The mysterious appearance of pink snow in the Italian Alps has sparked concerns over accelerated melting in the European mountain range.
Scientists are investigating the phenomenon, which might be caused by algae usually observed in Greenland, after the discoloured snow appeared on the Presena Glacia, around 30 miles from the city of Trento.
Biagio Di Mauro of Italy's National Research Council said the algae, called Ancylonema nordenskioeldii, was the likely culprit, and that he had previously studied it on a glacier in Switzerland.
“The alga is not dangerous, it is a natural phenomenon that occurs during the spring and summer periods in the middle latitudes but also at the poles," he told news service Science X.
Because ice is white, it reflects most of the sun's energy, but darker algae means more of that heat is absorbed, both melting the ice and warming the climate.
A warmer climate and melting ice then improves conditions for the algae, which has more ready access to water and oxygen.
“Everything that darkens the snow causes it to melt because it accelerates the absorption of radiation,” Dr Di Mauro said.
“We are trying to quantify the effect of other phenomena besides the human one on the overheating of the Earth."

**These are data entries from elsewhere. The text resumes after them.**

zirconium nitride bromide, nanosheet by PBEsol => electron affinity 4.63 eV
HfSSe in C2/m by PET-OMAD-S+D3(BJ) (machine-learned potential) => lowest optical phonon at the zone centre (negative if imaginary) 60.29 cm⁻¹
SnSiO4 in Cmmm by GW (G0W0 from LDA) => computed smallest direct gap 4.301 eV
Ba3Ti2PbO9 in Amm2, at 16 GPa by PBE => volume 12.8 Å³/atom
K2Co2Nb4O13 in C2/m by PBE+U => magnetic moment 0.29 μB/atom
Pb2SnTiO6 in P4/mmm by PBE => computed band gap 1.84 eV
GeSi7 in P-4m2, -3% biaxial strain parallel to (001), zero out-of-plane strain by GW (G0W0 from PBE) => computed smallest direct gap 1.165 eV
KNaCr2Se4 in C2/m, spin-unpolarized by PBEsol => volume 19.4 Å³/atom
perovskite-type Sc3BIn by MACE-MPA-0 (machine-learned potential) => volume 20.1 Å³/atom [measured: volume 18.96 Å³/atom (diffraction)]
Ge2SnTiO6 in P4/mmm by HSE06 => computed smallest direct gap 3.152 eV
defect chalcopyrite cadmium thioaluminate, at p = 4 GPa by PBE (remark: doubtful) => hole mass (harmonic mean over directions) 0.616 m_e
CrSiTe3, sheet, +3% biaxial strain in its plane by HSE06 => electron affinity 4.46 eV
ZrGa8 in I4/mmm by LDA => density of states within about 0.2 eV of the Fermi level 0.573 states/eV per atom
Mg3Y2As4 in P-43m by mBJ => electron effective mass 0.50 m_e
ZrAl5C6 in C2/m by MACE-MPA-0 (machine-learned potential) => lowest optical phonon at the zone centre (negative if imaginary) 104.7 cm⁻¹
Ba2ZrSnO6 in P4/mmm, biaxially strained by +1.2% in the (001) plane by MACE-MPA-0 (machine-learned potential) => volume 15.3 Å³/atom
cubic SrVO3 by BLYP => volume 11.9 Å³/atom [measured: volume 11.33 Å³/atom (diffraction)]
HgMgS2 in P3m1 by PBE+D3(BJ) => lowest optical phonon at the zone centre (negative if imaginary) 41.13 cm⁻¹
AgCuS2 in P21/c, +1.5% biaxial strain in the (001) plane, other dimensions held by PBE => density of states within about 0.2 eV of the Fermi level 0.402 states/eV per atom, energy relative to the unstrained cell 3.042 meV/atom, mean in-plane stress, positive in tension 1.705 GPa
LaNiZn in P-62m by r²SCAN => density of states within about 0.2 eV of the Fermi level 0.696 states/eV per atom
α-potassium carbonate in P63/mmc by r²SCAN => volume 16.2 Å³/atom [measured: K2CO3 (P21/c): volume 15.66 Å³/atom (diffraction)]
zinc tin antimonide in I-42d by PBEsol => volume 31.1 Å³/atom
nickel bismuthide in Fm-3m, using the CuBi cell parameters by PBEsol => density of states within about 0.2 eV of the Fermi level 0.708 states/eV per atom, mean Fermi velocity 7.724 10⁵ m/s, largest spin moment on one atom 0.000 μB
lithium thiogallate in Amm2 by PET-MAD-S 1.6 (machine-learned potential) => volume 19.1 Å³/atom [measured: LiGaS2 (Pna21): volume 20.01 Å³/atom (diffraction)]
Zr3Ti5Si8 in Pmm2, at p = 2 GPa by r²SCAN => volume 15.8 Å³/atom
ScNbC2 in R-3m by rSCAN => density of states within about 0.2 eV of the Fermi level 0.140 states/eV per atom
In3PAsSb in P3m1 by PET-OMat-S (machine-learned potential) => shear modulus (Hill average) 21.36 GPa, Young's modulus (Hill average) 55.22 GPa, elastic constant C11 76.00 GPa, elastic constant C12 28.94 GPa, elastic constant C13 26.44 GPa, elastic constant C33 84.11 GPa
T-lanthanum cuprate in I4/mmm, +3% biaxial strain parallel to (001), zero out-of-plane strain by SevenNet-0 (machine-learned potential) => energy relative to the unstrained cell 22.73 meV/atom, mean in-plane stress, positive in tension 8.049 GPa
Au6GaSb in Pmm2 by PBE+D3(BJ) => density of states within about 0.2 eV of the Fermi level 0.312 states/eV per atom
RbOH in P21/m, -0.75% biaxial strain in the (010) plane by PBEsol => lattice constant a 4.119 Å, lattice constant b 4.141 Å, lattice constant c 5.914 Å, density 3.484 g/cm³, mean distance to the nearest neighbour 1.569 Å [measured: unstrained RbOH (P21/m): density 3.2 g/cm³ (298 K)]
InAlCO in P3m1, biaxially strained by -2.4% in the (0001) plane by PET-OMAD-S (machine-learned potential) => volume 13.3 Å³/atom
HfTiPt2S8 in C2/m by HSE06 => computed smallest direct gap 1.554 eV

Calculations on Mn₁₄FeMoN₁₆ (space group I4/mmm) with a learned potential, on a structure that the potential relaxed and DFT didn't yield a volume by a learned potential, on a structure that it relaxed and DFT didn't of 9.22 Å³ per atom, a formation energy by a learned potential, on a structure that it relaxed and DFT didn't of -0.306 eV per atom and an energy above rivals by a learned potential, on a structure that it relaxed and DFT didn't of 47 meV per atom.

Calculations on rock-salt manganese(II) telluride (space group Fm3̄m) with r²SCAN+rVV10 yield an electrons' distance to the next band at their edge of 0.52 eV, a holes' least distance to the next band, among the states near their edge of 0.00 eV, a hole mass in the lightest direction of 0.28 mₑ, a hole mass in the heaviest direction of 0.28 mₑ, a distance from the holes' edge to the other spin's of 0.00 eV and a holes' distance to the next band at their edge of 0.00 eV. When MnTe (hexagonal, P63/mmc) is measured, the hole mass is 0.35 m_e (single crystal, 2.5e+17 carriers per cm³, 100 K, p-type, from thermopower and resistivity).

Calculations on Pd₂Th₅O₁₂ (space group Cmmm) with r²SCAN yield a volume of 14.2 Å³ per atom.

Calculations on Na₂La₂Cu(BO₃)₃ (space group Amm2) with r²SCAN yield a volume of 12.5 Å³ per atom.

Calculations on Nb₂O₅ (niobia) (space group Pmmn) with rev-vdW-DF2 yield a formation energy of -2.79 eV per atom. In experiments on Nb2O5 (phase not stated), the formation enthalpy is -1896.5 kJ/mol.

With the study of a defect (r²SCAN, against HSE06's band edges), we obtain for interstitial H in Be2Ge2SbAs3 (space group C2) a defect's formation energy in mid-gap, under the growth that favours it of 2.09 eV.

With HSE, we obtain for Zn₂TiO₄ (dizinc titanate) (space group Pnma) a formation energy of -2.21 eV per atom. Experiment gives Zn2TiO4 (alloy, Fd-3m) a formation enthalpy of -1652 kJ/mol (298.15 K, critical compilation of thermochemical measurements).

With r²SCAN+rVV10, we obtain for Hf₃Sn₂S₈ (space group Pbam) a bulk modulus of 24 GPa.

Calculations on PrCdPSe (space group P3m1) with r²SCAN+rVV10 yield a formation energy of -1.24 eV per atom.

Calculations on Ba₃HfO₅ (space group P4/nmm) with r²SCAN yield a volume of 19.0 Å³ per atom.

Calculations on InPaN₂ (space group R3m) with HSE yield a computed least direct gap of 1.68 eV and a computed band gap with spin-orbit coupling of 1.55 eV.

With a learned potential, in random cells that it relaxed and DFT didn't, we obtain for KTiTaO₅ (space group Pnma) (pair: Ta Ti) an ordering energy by a learned potential, in cells that it relaxed and DFT didn't of 15 meV per atom.

With HSE, we obtain for ZrTe₂O₈ (space group P2/c) a computed band gap of 4.34 eV.

Calculations on NaAc₃GeS₃ (space group Pm3̄m) with r²SCAN yield a bulk modulus of 57 GPa.

With r²SCAN+rVV10, we obtain for BaZn₂Sb₂ (space group Pnma) a net magnetic moment of 0.00 μB per atom.

Calculations on the (100) facet of Cr₂Mo₃O₁₂ (chromium(III) molybdate) (space group C2/c) with r²SCAN+U yield an adsorption energy of H2O on a metal or metalloid ion of -1.47 eV, an adsorption energy of NH3 on a metal or metalloid ion of -1.67 eV and an adsorption energy of H2O on a metal or metalloid ion less that of NH3 of 0.19 eV.

Calculations on Sr₃NiCu₂ (space group C2/m) with r²SCAN yield a volume of 27.4 Å³ per atom.

Calculations on the (021) facet of ScTiO₃ (space group Pnma) with r²SCAN yield a work function of 3.11 eV.

With r²SCAN, we obtain for Zr₆Al₂N (space group Fm3̄m) a formation energy of -0.64 eV per atom.

With r²SCAN+rVV10, we obtain for In2ONF (space group Ibca) a bulk modulus of 147 GPa.

Calculations on SmOsGe (space group I4/mmm) (elements: metals) with r²SCAN yield an energy of the cheapest swap of two unlike atoms of 3.16 eV.

With r²SCAN, we obtain for La₁₁YRu₃₆Si₂₃C (space group Amm2) a states at Fermi level of 0.29 per eV per atom.

With r²SCAN, we obtain for Nb₃GaSi₅ (space group P3₁21) a density of 6.07 g/cm³, an energy above competing phases of 26 meV/atom, a cohesive energy of 5.54 eV/atom and a states at Fermi level of 0.21 per eV per atom.

With HSE, we obtain for Ag₂S (silver(I) sulfide) (space group P4₃2₁2) a computed band gap of 0.36 eV. Measurements on Ag2S (α) find a band gap of 0.9 eV (bulk, approximate).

DFT results

PBEsol gives Hf0.5Zr0.5O2:Ce (Pca2₁, Ce on 6.25% of cation sites) (Hf15Zr15Ce2O64 SQS (one configuration), (111) film strained biaxially by +1%, collective polarization reversal with role reversal of polar and spacer layers) (remark: not checked against measurements; another path to the same state is lower) a switching barrier of 76.3 meV per formula unit.
r2SCAN gives polar orthorhombic (Pca21) ZrO2 with Gd on 6.25% of the cation sites and compensating vacancies on 1.56% of the O sites ((001) film at -2% biaxial strain, one quasi-random Zr30Gd2O63 cell, uniform polarization reversal through the tetragonal structure) (remark: not checked against measurements) a switching barrier of 30.4 meV per formula unit, an energy of the reversed state relative to the start, with the dopants left in place of 19.7 meV per formula unit and a spontaneous polarization (half the charge switched along c) of 51.4 μC/cm².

In February, researchers released images of the red snow at Vernadsky Research Base, while scientists from Cambridge University in May revealed vast areas of green snow near a penguin colony.
A 2018 United Nations report found the planet was on track to reach 1.5C between 2030 and 2052 if temperatures continues to increase at the current rate, and 3C by the end of the century.
Once we hit 2C warming, the world will be a profoundly different place. There will be almost no coral reef remaining, the Arctic will be completely devoid of ice during summer at least once a decade, and huge numbers of animals and plants will become extinct as their habitat becomes smaller and smaller.